Advanced SQLLesson 4.1

GROUP BY, HAVING, and Aggregate Functions

GROUP BY, HAVING, COUNT, SUM, AVG, MAX, MIN, aggregate functions, grouping queries

Introduction

Aggregate functions and GROUP BY transform raw row-level data into meaningful summaries — total sales per region, average order value per customer, count of products per category. These are among the most frequently used features in analytical Database Management Systems queries. Every report, dashboard, and business intelligence tool relies on these capabilities.

Explanation

Aggregate functions operate on a set of rows and return a single value. The five standard aggregate functions are COUNT (count rows or non-NULL values), SUM (total of numeric values), AVG (arithmetic mean), MAX (highest value), and MIN (lowest value). When used with GROUP BY, these functions are applied independently to each group rather than the entire table.
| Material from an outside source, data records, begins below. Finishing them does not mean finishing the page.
Surrogate-model predictions

ML-predicted r²SCAN+rVV10 run on cubic NdB6(111)/rhombohedral Ti5Al2C3(0001) interface finished: work of separation = 3.68 J/m²
ML-predicted r²SCAN+rVV10 run on Au(001) on Nb2O5(110) (B-type pentoxide structure) (remark: this method failed a lab check: a work of adhesion's change between two substrates) finished: work of separation = 0.69 J/m²
ML-predicted r²SCAN+rVV10 run on cubic YH2(111)/TiSi2(010) (Fddd) interface finished: work of separation = 1.8 J/m²
ML-predicted r²SCAN+rVV10 run on rhombohedral Ti2O3(01-12)/trigonal SiTe2(01-11) interface finished: work of separation = 0.99 J/m²
ML-predicted r²SCAN+rVV10 run on tetragonal La2BiO2(101)/tetragonal SnO2(100) interface (remark: this method failed a lab check: work of separation) finished: work of separation = 1.51 J/m²
ML-predicted r²SCAN+rVV10 run on P-3m1 Ta2C(01-11) on I4/mmm ZrH2(101) finished: work of separation = 3.03 J/m²
ML-predicted r²SCAN+rVV10 run on I4/mmm HfH2(101) on Cmc21 Zn2PN3(100) (remark: this method failed a lab check: work of separation) finished: work of separation = 1.6 J/m²
ML-predicted r²SCAN+rVV10 run on hexagonal Ti(0001)/orthorhombic CuSe2(101) interface finished: work of separation = 4.56 J/m²
ML-predicted r²SCAN+rVV10 run on hexagonal Pd2Ge(10-10)/tetragonal Nb4N5(100) interface finished: work of separation = 2.28 J/m²
ML-predicted r²SCAN+rVV10 run on K(110) in contact with Re-terminated ReB2(0001) (rhenium diboride type) (remark: this method has passed no lab check, and failed one on pairs that react) finished: work of separation = 1.1 J/m²
ML-predicted r²SCAN+rVV10 run on cubic Rh(100)/hexagonal BN(0001) interface (remark: this method failed a lab check: work of separation) finished: work of separation = 0.78 J/m²
ML-predicted r²SCAN+rVV10 run on P4/mmm BaNb7O9(001) on Pna21 BiInO3(110) (remark: this method failed a lab check: work of separation) finished: work of separation = 1.08 J/m²
ML-predicted r²SCAN+rVV10 run on tetragonal TaRu(101)/orthorhombic RuB2(100) interface finished: work of separation = 5.06 J/m²
ML-predicted r²SCAN+rVV10 run on P63/mmc V2GaC(0001) on Pm-3m TiRu(100) finished: work of separation = 5.12 J/m²
ML-predicted r²SCAN+rVV10 run on Ni(111) in contact with In2O3(0001) (corundum structure) (remark: this method failed a lab check: a work of adhesion's change between two substrates) finished: work of separation = 1.58 J/m²
ML-predicted r²SCAN+rVV10 run on hexagonal Ti(10-10)/orthorhombic Cr3C(010) interface finished: work of separation = 5.8 J/m²
ML-predicted r²SCAN+rVV10 run on orthorhombic Ti2Se(110)/cubic Ac(111) interface finished: work of separation = 2.15 J/m²
ML-predicted r²SCAN+rVV10 run on tetragonal TaO2(110)/tetragonal PbTiO3(100) interface (remark: this method failed a lab check: work of separation) finished: work of separation = 1.8 J/m²
ML-predicted r²SCAN+rVV10 run on Im-3m Li(100) on R-3m B(01-12) (remark: this method failed a lab check: work of separation) finished: work of separation = 3.45 J/m²
ML-predicted r²SCAN+rVV10 run on cubic PbTe(110)/tetragonal Ca4As2O(001) interface finished: work of separation = 0.58 J/m²
ML-predicted r²SCAN+rVV10 run on hexagonal NbGe2(10-10)/monoclinic Ni3Sn4(20-1) interface finished: work of separation = 2.4 J/m²
ML-predicted r²SCAN+rVV10 run on cubic YIr2(100)/rhombohedral La4Ti3O12(10-14) interface (remark: this method failed a lab check: work of separation) finished: work of separation = 1.75 J/m²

The HAVING clause filters groups after aggregation — it is the WHERE clause for groups. Because HAVING executes after GROUP BY and SELECT, it can reference aggregate function results and column aliases defined in SELECT.

Real World Example

A sales analytics team needs to answer: "Which product categories generated more than 1 million rupees in revenue this quarter, and what is the average order size per category?"

This requires grouping orders by category, summing revenue, calculating averages, and filtering by a revenue threshold — a perfect use case for GROUP BY with aggregate functions and HAVING.

Technical Breakdown

Key rules for GROUP BY queries:

Every column in the SELECT clause must either be in the GROUP BY clause or wrapped in an aggregate function.
NULL values in the grouping column form their own group.
HAVING can reference aggregate functions; WHERE cannot.
GROUP BY processes before SELECT, so SELECT aliases cannot be used in HAVING in most databases (use the aggregate expression directly).
COUNT(*) counts all rows including NULLs. COUNT(column) counts only non-NULL values in that column.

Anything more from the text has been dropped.